Mr. Stublaski, who lives in Racine, Wis., made his first bong out of an antique pinkish glass vase last December, and began posting his conversions on Instagram in February. He has made pieces out of glass decanters that have Zodiac signs adorning their bases and recently converted a glass bottle shaped like a poodle (the bowl is where the dog’s tail would be, and the mouthpiece is at the top of its head). His company is called BongPop; bongs can range from about $130 to $350.

Mr. Stublaski imagines his client base as “‘aesthetic stoners’ who are like, “Oh yes, this would kind of fit my vibe and kind of fit my household,’” he said.

For Katie Martin, who lives in Tulsa, Okla., bringing new life to an old object is one of the motivating factors in her upcycled bong business.
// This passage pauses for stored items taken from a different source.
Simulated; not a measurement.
{"formula": "Cd2Pt3O8", "space_group": "R-3m", "property": "band gap", "method": {"name": "HSE06, without phonons or spin–orbit coupling, but for the values that name the coupling", "program": "dft", "known_error": "We have no test on such crystals, and in our tests on nine compounds of Pd, Pt or Ir without moments, none an oxide, fluoride or chloride, HSE06 missed the measured gap by 0.3 eV on average, either way."}, "notes": ["If this gap lies between the filled and the empty d levels of Pt, excitations within that shell can absorb light far below it.", "HSE06's band edges were sought on its k-mesh, at points where the ground state's bands lie at or near their edges, and where its own levels pointed to a narrower gap. So a place that symmetry doesn't fix is usually taken from those bands, and is only rough.", "The change that spin–orbit coupling makes to the gap is from HSE06 made self-consistent with it.", "Coordinates of k are in the reciprocal axes of the conventional cell."], "values": {"band_gap_eV": 3.32, "gap_type": "indirect", "valence_top_at": "zone-boundary point k = (0.5, 0, 0.5)", "conduction_bottom_at": "near k = (0, 0.38, 0.08)", "least_direct_gap_eV": 3.36, "least_direct_gap_at": "near k = (0.39, 0, 0.02)", "band_gap_with_spin_orbit_eV": 3.36, "least_direct_gap_with_spin_orbit_eV": 3.4}, "structure": {"cell": {"a": 6.175, "c": 15.235}, "sites": [["Cd", "6c", 0, 0, 0.3571], ["Pt", "9d", 0.5, 0, 0.5], ["O", "6c", 0, 0, 0.1034], ["O", "18h", 0.1481, 0.8519, 0.2394]], "relaxed_in": "r²SCAN", "starting_structure": "a guess, made by putting other elements into another crystal's structure, and relaxing or resizing it with learned potentials"}, "ground_state": {"method": "r²SCAN", "program": "dft", "energy_above_hull_meV_per_atom": 0, "band_gap_eV": 1.96, "band_gap_with_spin_orbit_eV": 1.99, "magnetic_order": "none"}, "notes_on_the_results": {"notes": ["At their nearest, the two edges' k-points lie 0.28 Å⁻¹ apart."]}, "run_times": {"this_property": ["HSE06 single point with band energies, 2 runs (13 atoms): 13 s (3×3×3 k-mesh, bands at 4 k-points) and 22 s (4×4×4 k-mesh, bands at 2 k-points) on 16 vCPUs (AMD EPYC).", "HSE06+SOC single point with band energies (13 atoms, 3×3×3 k-mesh, bands at 4 k-points): 99 s on 16 vCPUs (AMD EPYC).", "Together these used 36 vCPU-minutes."]}}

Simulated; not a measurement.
{"formula": "Sr17Ca12", "space_group": "I-43m", "property": "magnetic ground state among collinear orders", "method": {"name": "r²SCAN", "program": "dft", "known_error": "On metals with no moment on V to Ni or in an f shell in our tests, it told rightly whether a magnet has a net moment or is an antiferromagnet in 4 of 7, gave moments to 7 of 18 that have no magnetic order, and made weak magnets' moments several times too large. Its competing phases and elements may have used any of our builds. Put on one zero, their energies agreed within 0.13 meV per atom in nine of ten, but about one magnetic run in fifty ended in another state."}, "notes": ["The moments are spins alone, and a site's is that within a sphere whose radius is about 0.4 of its atom's shortest bond.", "A label such as Sr2 counts that element's sites, in the structure's order."], "caution": "Some of these results are doubtful; see the notes after them.", "values": {"magnetic_order": "ferromagnetic", "kind_of_order_is_decided_in_this_method": false, "net_moment_μB_per_formula_unit": 0.72, "magnetisation_T": 0.006, "site_moments_μB": {"Sr2": [0.04, -0.04], "Sr3": 0.02}, "spin_polarisation_at_fermi_level_percent": -3, "list_of_orders_from_another_structure_or_filling": [{"order": "parallel spins with another filling of the orbitals", "energy_meV_per_magnetic_atom": -22}, {"order": "weak moments", "energy_meV_per_magnetic_atom": -17.4}, {"order": "parallel spins", "energy_meV_per_magnetic_atom": 0}, {"order": "no moments", "energy_meV_per_magnetic_atom": 19.6}]}, "structure": {"cell": {"a": 14.436}, "sites": [["Sr", "2a", 0, 0, 0], ["Sr", "8c", 0.1786, 0.1786, 0.1786], ["Sr", "24g", 0.1388, 0.1388, 0.4551], ["Ca", "24g", 0.0917, 0.0917, 0.7227]], "relaxed_in": "r²SCAN", "starting_structure": "a calculated one from the Alexandria database"}, "ground_state": {"method": "r²SCAN", "program": "dft", "energy_above_hull_meV_per_atom": 31}, "notes_on_the_results": {"notes": ["By their coarse meshes of k-points, the list's energies can be several meV off.", "The runs in the list of orders had another structure, spin state or filling of the orbitals than the ground state, so their energies don't measure the coupling of its spins.", "The polarisation is averaged over about 0.1 eV, and is negative since it favours the minority spin.", "The magnetic order is undecided, since the lowest states are too close to rank with confidence. One of them has no net moment, and the values are for another. DFT often gives a metal weak moments that the real one lacks, so this one's may not be real.", "No state is clearly lower than this one, of those found from nine collinear starts. The list's distances and energies, per magnetic atom, are from rougher runs with fewer k-points, on the structure to which parallel spins first relaxed. The lowest of them is this state. The list leaves out further states, from +16.9 up. One rougher run, whose opposed spins are slight within the atomic spheres, ended 0.1 meV per magnetic atom below parallel spins, and isn't counted among the other states. The atoms that count as magnetic here are 59% of the Sr.", "Parallel spins gain 25 meV per magnetic atom by a distortion that changes the crystal's symmetry, to which an opposed start led. No other order was obtained there, so none is compared with it.", "A distortion to a lower symmetry strains the crystal by up to 0.3% and shifts atoms by up to 0.04 Å, which is averaged out in the structure that is given."]}}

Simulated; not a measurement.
{"formula": "Ba2YFeO5", "space_group": "Cmc2_1", "property": "refractive index and optical absorption", "method": {"name": "r²SCAN+U by independent particles, moved to HSE06's gap, without excitons, local fields, phonons or spin–orbit coupling", "program": "dft", "known_error": "We have no test on magnets, and in our tests on 54 other crystals with direct gaps over 1.2 eV, it missed the refractive index measured below the gap by 3% on average."}, "notes": ["In a magnet one shift for all transitions is crude, and those within an ion's own shell, which colour many such crystals, are missing.", "The onsets share the error of HSE06's gap. In our tests on 44 magnetic insulators of 3d metals, HSE06 missed the measured gap, mostly an edge of absorption, by 0.7 eV on average, and was usually too wide.", "The remaining notes are on the crystal's structure and ground state.", "In our tests on oxides, the gap in r²SCAN with a U missed measured ones by 0.5 eV on average, and was about as often too wide as too narrow.", "r²SCAN+U can choose the wrong magnetic order, or give one to a crystal that really has none."], "caution": "The crystal's structure or ground state is in some doubt; see the notes after the results.", "values": {"refractive_index_at_long_wavelengths": 1.94, "electronic_permittivity": 3.77, "refractive_index_at_589_nm": 1.99, "refractive_index_at_589_nm_by_polarisation": {"along a": 2.01, "along b": 1.99, "along c": 1.96}, "birefringence_at_long_wavelengths": 0.049, "birefringence_at_589_nm": 0.055, "abbe_number": 29, "onset_of_direct_absorption_at_1_per_μm_eV": 4.29, "onset_above_band_gap_eV": 0.08, "onset_of_direct_absorption_at_10_per_μm_eV": 4.68, "direct_absorption_at_589_nm_per_μm": 0, "efficiency_of_an_ideal_solar_cell_0.5_μm_thick_by_direct_absorption_percent": 0.0}, "structure": {"cell": {"a": 3.527, "b": 14.986, "c": 11.297}, "sites": [["Ba", "4a", 0, 0.1068, 0], ["Ba", "4a", 0, 0.1372, 0.3504], ["Y", "4a", 0, 0.2043, 0.6448], ["Fe", "4a", 0, 0.4525, 0.2395], ["O", "4a", 0, 0.0407, 0.6681], ["O", "4a", 0, 0.2895, 0.0196], ["O", "4a", 0, 0.327, 0.277], ["O", "4a", 0, 0.3463, 0.6701], ["O", "4a", 0, 0.4956, 0.8864]], "relaxed_in": "r²SCAN+U (U = 2.5 eV on Fe)", "starting_structure": "a calculated one from the Alexandria database"}, "ground_state": {"method": "r²SCAN+U", "program": "dft", "energy_above_hull_meV_per_atom": 74, "magnetic_order": "antiferromagnetic"}, "notes_on_the_results": {"notes": ["Every transition is moved up by 1.10 eV, which makes the least direct gap 4.28 eV, as in HSE06. The band gap in HSE06 is 4.21 eV, and without phonons nothing is absorbed between the two.", "The transition across r²SCAN+U's least direct gap is weak: its Kane energy 2|p|²/m is 0.02 eV, as a mean over polarisations (0.05 along a, 0.00 along b and 0.00 along c). The first transition at that point whose mean Kane energy is 1 eV or more lies 2.84 eV higher.", "The polarisations' onsets lie close together: their spread, from where one reaches 1 per μm to where all do, is 0.06 eV.", "Up to 11 eV, the mean ε₂, smoothed by 0.1 eV, has peaks of 1.9 at 5.2 eV and 4.9 at 9.4 eV.", "The remaining notes are on the crystal's structure and ground state.", "The crystal lies 74 meV per atom above another structure of this formula, one from the Materials Project in space group P2_1/c."]}, "run_times": {"this_property": ["HSE06 single point with band energies (36 atoms, 8 k-points, bands at 6 k-points, spin-polarised): 2.8 min on 16 vCPUs (AMD EPYC).", "r²SCAN+U single point with independent-particle optics (36 atoms, 72 k-points, 36-point k-mesh for the optics, 355 bands, k·p interpolation between the k-points, spin-polarised): 4.4 min on 16 vCPUs (AMD EPYC).", "r²SCAN+U single point with independent-particle optics (36 atoms, 72 k-points, 1 k-point for the optics, 140 empty bands, spin-polarised): 3.9 min on 16 vCPUs (AMD EPYC).", "Together these used 3.0 vCPU-hours."]}}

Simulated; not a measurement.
{"formula": "Pd2Si", "space_group": "P4/nmm", "property": "surface energy and work function", "of": {"face": "(1 0 0)", "termination": "Pd2Si, with Pd2Si at 1.88 Å beneath it as cut"}, "method": {"name": "r²SCAN on a slab", "program": "dft", "known_error": "In our r²SCAN tests, work functions were 0.2 eV too low on average and up to 0.7 (37 faces of 16 crystals), and five elements' mean surface energies within 21% of measurement; compounds' are untested."}, "notes": ["The surface stress is rough: in our test on one face of a metal, it went from 0.8 to 1.9 N/m with the mesh and the thickness.", "The cut breaks 25.7 Pd–Pd (2.66 to 3.08 Å) and 25.7 Pd–Si (2.45 to 2.76 Å) bonds per nm², for the two new faces together.", "The slab is bare and stoichiometric. A learned potential (PET-OMat) chose its cut and starting positions, from which r²SCAN relaxed it. A reconstruction may have been missed, and no other thickness was tried."], "values": {"surface_energy_J_per_m2": 1.37, "work_function_eV": 4.59, "tensile_surface_stress_averaged_over_directions_N_per_m": 0.4, "outer_atoms_move_out_from_slab_middle_A": {"Pd": {"least": -0.45, "greatest": 0.12}, "Si": -0.11}}, "measured": ["Measured on Pd2Si (P-62m): work function 5.1 eV (approximate mid-value of reported values).", "Measured on Pd2Si (P-62m): work function 5.1 eV."], "structure": {"origin_choice": 2, "cell": {"a": 3.756, "c": 6.209}, "sites": [["Pd", "2a", 0.75, 0.25, 0], ["Pd", "2c", 0.25, 0.25, 0.375], ["Si", "2c", 0.25, 0.25, 0.7465]], "relaxed_in": "r²SCAN", "starting_structure": "a calculated one from the Alexandria database", "slab": {"atoms": 24, "thickness_A": 15.0, "surface_cell": {"a": 3.76, "b": 6.21, "gamma": 90.0}}}, "ground_state": {"method": "r²SCAN", "program": "dft", "energy_above_hull_meV_per_atom": 62, "magnetic_order": "none"}, "notes_on_the_results": {"notes": ["Another cut of this face gives 1.38 J/m².", "The remaining notes are on the crystal's structure and ground state.", "The crystal lies 62 meV per atom above another structure of this formula, a measured one (COD 9017376) in space group P-62m."]}, "run_times": {"this_property": ["The learned potential PET-OMat, first guess at the structure, which DFT may not use (6 atoms): 7 s on 4 vCPUs (Intel Xeon).", "The learned potential PET-OMat, screening and relaxations of candidate slabs, 3 runs (at most 112 atoms): from 42 s (1 face) to 4.8 min (12 faces) on 16 vCPUs (AMD EPYC), summing to 6.2 min.", "r²SCAN relaxation in a fixed cell, 4 runs (cell with vacuum): from 27 s (24 atoms, 60 k-points, 5 steps) to 62 s (48 atoms, 30 k-points, 5 steps) on 16 vCPUs (AMD EPYC), summing to 2.7 min.", "r²SCAN single point, 6 runs: from 12 s (12 atoms, 11×11×11 k-mesh) to 80 s (48 atoms, 75 k-points, cell with vacuum) on 16 vCPUs (AMD EPYC), summing to 4.2 min.", "r²SCAN single point, 2 runs (6 atoms): 26 s (2,430 k-points) and 96 s (3,267 k-points) on 4 vCPUs (AMD EPYC).", "Together these used 3.6 vCPU-hours.", "These runs were for 4 cuts of its faces together."]}}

She converted her first piece, an E.O. Brody hobnail glass vase, after “tons of trial and error,” in November, and started to post her creations on Instagram and sell them online under the name Glass Act; they cost $45 to $120. One of her favorite pieces is made out of a vase that came with a sticker saying that it was a Christmas gift from 1941.

“If it has a history and I know the history, I love it a thousand times more,” Ms. Martin, 34, said.

Mr. Stublaski shares Ms. Martin’s enthusiasm for the stories behind the vases and believes that the previous lives of the bongs he makes help draw his customers.

“You can smoke out of them, but also if you keep it clean, you can have it out on display, you can put flowers in it,” he said. “It’s kind of just a nice conversation piece for your home.”